“They're the reason I'm here because the music industry didn't want me, didn't know what to do with me,” she told me when I talked to her last month. “And even to this day, like, I feel like the industry at large doesn't quite know what to do with me, doesn't really understand me. But then I can show them all these other people who do understand me, and be like, ‘This is what they're saying.’”
For many, her songwriting strikes a raw nerve with such vigor, it’s almost impossible not to “fangirl.” When someone’s discography means as much as Mitski’s so apparently does to her fans, it’s the ultimate testament to its power. Of course, this could be a bit intimidating to those new to her work; with all this hype, it’s hard to know where to start. Fear not: Here’s a crash course (Mitski Discography 101) to induct you into the #MitskiHive, from one of its most rabid members. I promise, you’ll be making instant best friends by rocking your Bury Me At Makeout Creek sweatshirt in public in no time.
Mitski recorded her debut album, 2012’s Lush, as a school project while studying at SUNY Purchase Conservatory of Music. Lo-fi and sparse, but with a rich chamber pop backbone, Lush is the willful experimentation of an exceptional new songwriter exploring the realms of possibility in her hands. Because of this, tracks range from theatrical and open piano ballads “Bag of Bones” and “Wife” to the moody punk rock “Brand New City.” Regardless, her signature affinity for capturing the sounds, tensions and trials of millennial young adulthood tackling has been a staple since the beginning — “But if I gave up on being pretty, I wouldn't know how to be alive / I should move to a brand new city / Teach myself how to die,” she sings on “Brand New City.”
Retired from Sad, New Career in Business (2013)

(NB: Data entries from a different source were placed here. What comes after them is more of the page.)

| Crystal | Space group | Theory | Average longitudinal optical (LO) phonon energy [meV] |
|---|---|---|---|
| ScBiTe3 | P21/m | ML-r2SCAN+rVV10 and r2SCAN | 19.1 |
| BaAl4SbF21 | P42/mmc | ML-r2SCAN meta-GGA | 48.2 |
| BeSiN2 | Pna21 | ML-r2SCAN meta-GGA | 124.3 |
| Sr2Sc2SbRhO9 | Fm-3m | ML-r2SCAN meta-GGA | 59.3 |
| CaTi(FeO3)2 | R-3 | ML-r2SCAN meta-GGA | 75.3 |
| K2HgF5 | C2/c | ML-r2SCAN meta-GGA | 31.3 |
| Ba3Sc2S6 | I4/mmm | ML-r2SCAN+rVV10 and r2SCAN | 31.2 |
| NaAc2NbO6 | P21/c | ML-r2SCAN meta-GGA | 61.9 |
| Ba3Si6O12N2 | P-3 | ML-r2SCAN meta-GGA | 46.9 |
| TlScSe2 | R-3m | ML-r2SCAN+rVV10 and r2SCAN | 23.7 |
| NaLiMg2H6 | R-3m | ML-r2SCAN meta-GGA | 106.6 |
| Cs2LiVO4 | P21/m | ML-r2SCAN meta-GGA | 31.2 |
| MnPTe | P213 | ML-r2SCAN meta-GGA | 29.3 |
| Mg5S4O6 | R-3m | ML-r2SCAN+U+rVV10 and r2SCAN+U | 62.6 |
| CaMg2In2N4 | Cm | ML-r2SCAN meta-GGA | 60.4 |
| RbBaBr3F2 | P-1 | ML-r2SCAN+rVV10 and r2SCAN | 23.8 |
| Na2AlBO4 | I-4 | ML-r2SCAN meta-GGA | 74.3 |
| LaLu3O6 | C2 | ML-r2SCAN meta-GGA | 66.6 |
| MgGd2S4 | Pnma | ML-r2SCAN meta-GGA | 37.6 |
| ordered Ba0.6Ca0.4Mg2Sc2N4 | Cm | ML-r2SCAN meta-GGA | 61.7 |
| Pr5As2O10Cl | C2/m | ML-r2SCAN meta-GGA | 44.0 |
| ordered Mg0.25Hg0.5Cd0.25Se | R3 | ML-r2SCAN+rVV10 and r2SCAN | 17.0 |
| KLi6IrO6 | R-3m | ML-r2SCAN meta-GGA | 62.1 |
| Sr2CaTe3 | P-3m1 | ML-r2SCAN+rVV10 and r2SCAN | 23.0 |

Her sophomore album was similar in sound to its precursor Lush, with an obvious added layer of confidence on every possible level. Not to say the album is necessarily “better” than her debut — there’s a certain charm and rawness to Mitski’s earliest work — but the growth is palpable nonetheless. Also recorded during her time at SUNY, she made use of session musicians in droves for a peak “orchestral pop” album, featuring thick and layered strings and horns throughout. “Square” — featured in two versions, a multi-part orchestral work and a minimal solo piano version — is the epitome of her early work and a glimpse into her anomalous instinct for unique melody that continues to carry her throughout her career.

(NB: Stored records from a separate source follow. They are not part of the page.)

Sb in the Ni matrix (T = 700 K) was studied in ML-DFT (r2SCAN), where its ΔG_seg (bulk → GB) equals -0.73 eV.
Pd in Au at 400 K was studied in ML-DFT (r2SCAN), where its ΔG_seg (bulk → GB) equals -0.05 eV.
Within ML-DFT (r2SCAN), Cd in the Ti matrix (T = 450 K) is found to have a ΔG_seg (bulk → GB) of -0.26 eV.
Zr in the Pt matrix (T = 750 K) was studied in ML-DFT (r2SCAN), where its ΔG_seg (bulk → GB) equals -0.16 eV.
Ir in Ni at 400 K was studied in ML-DFT (r2SCAN), where its ΔG_seg (bulk → GB) equals -0.23 eV.
Li in the Cu matrix (T = 850 K) was studied in ML-DFT (r2SCAN), where its ΔG_seg (bulk → GB) equals -0.23 eV.
Ca in hcp Co at 600 K was studied in ML-DFT (r2SCAN), where its ΔG_seg (bulk → GB) equals -1.37 eV.
Ba in the W matrix (T = 700 K) was studied in ML-DFT (r2SCAN), where its ΔG_seg (bulk → GB) equals -3.07 eV.
W in Al at 800 K was studied in ML-DFT (r2SCAN), where its ΔG_seg (bulk → GB) equals -0.35 eV.
Within ML-DFT (r2SCAN), Ba in the Mo matrix (T = 900 K) is found to have a ΔG_seg (bulk → GB) of -2.49 eV.
Within ML-DFT (r2SCAN), La in Ag at 600 K is found to have a ΔG_seg (bulk → GB) of -0.93 eV.
Within ML-DFT (r2SCAN), Ta in the Al matrix (T = 500 K) is found to have a ΔG_seg (bulk → GB) of -0.32 eV.
I in the Ni matrix (T = 600 K) was studied in ML-DFT (r2SCAN), where its ΔG_seg (bulk → GB) equals -1.33 eV.
O in the Ta matrix (T = 450 K) was studied in ML-DFT (r2SCAN), where its ΔG_seg (bulk → GB) equals -1.41 eV.
Cl in Al at 450 K was studied in ML-DFT (r2SCAN), where its ΔG_seg (bulk → GB) equals -1.41 eV.
Within ML-DFT (r2SCAN), Zr in Al at 800 K is found to have a ΔG_seg (bulk → GB) of -0.43 eV.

Bury Me at Makeout Creek (2014)
The most dramatic change in direction of her career, perhaps rivaled by Be the Cowboy, Bury Me at Makeout Creek marks Mitski’s shift to guitar and into the indie rock sphere. It also marks the formation of her cult-like following and the beginning of Mitski becoming an indie rock household name. Released in the peak-DIY guitar indie rock days of 2014, Bury Me at Makeout Creek remains a classic with songwriting that stands the test of time and self-aware youthful melodrama — “One word from you and I would jump off of this ledge, baby,” she sings on “First Love / Late Spring” — that doesn’t compromise her narrative craft, only adds to it. The title’s a reference to an episode of The Simpsons in which Milhouse is promised a romantic rendezvous at a place called “Makeout Creek,” but gets hit by a truck and in his supposed last breath utters “Bury me at Makeout Creek.” The album’s basically a gorgeous perfect storm of brutal truth, drama and wit that details what it’s like to get hit by a truck in the midst of hopeful romantic ideation.
Puberty 2 (2016)
If Bury Me at Makeout Creek laid the framework for Mitski’s success and acclaim, its 2016 follow-up Puberty 2 filled that framework with concrete and encased it in steel. Scoring “Best New Music” on Pitchfork and frequenting year-end “Best of 2016” lists, Puberty 2 combined Bury Me At Makeout Creek’s indie rock sensibilities, the instrumental risk-taking of her early work, and the stand-out lyricism that’s remained a constant throughout her entire discography. She soundtracked the phenomenon of the “second puberty,” the tumultuous, at-times dangerous, whirlwind of getting your shit together in early adulthood: of cultural clashes in relationships, of crumbling mental health, of putting all your eggs in the same shitty basket over and over again, of unnameable desires, of feeling like a “forest fire” and not being able to do a damn thing about it. “I'm not doing anything / I wanna see the whole world / I wanna see the whole world / I don't know how I'm gonna pay ren t/ I wanna see the whole world,” she scream-sings on “My Body’s Made of Crushed Little Stars,” capturing the unique frustration of having high expectations for yourself and not even being able to scrape by, the ultimate testament to the millennial coming-of-age.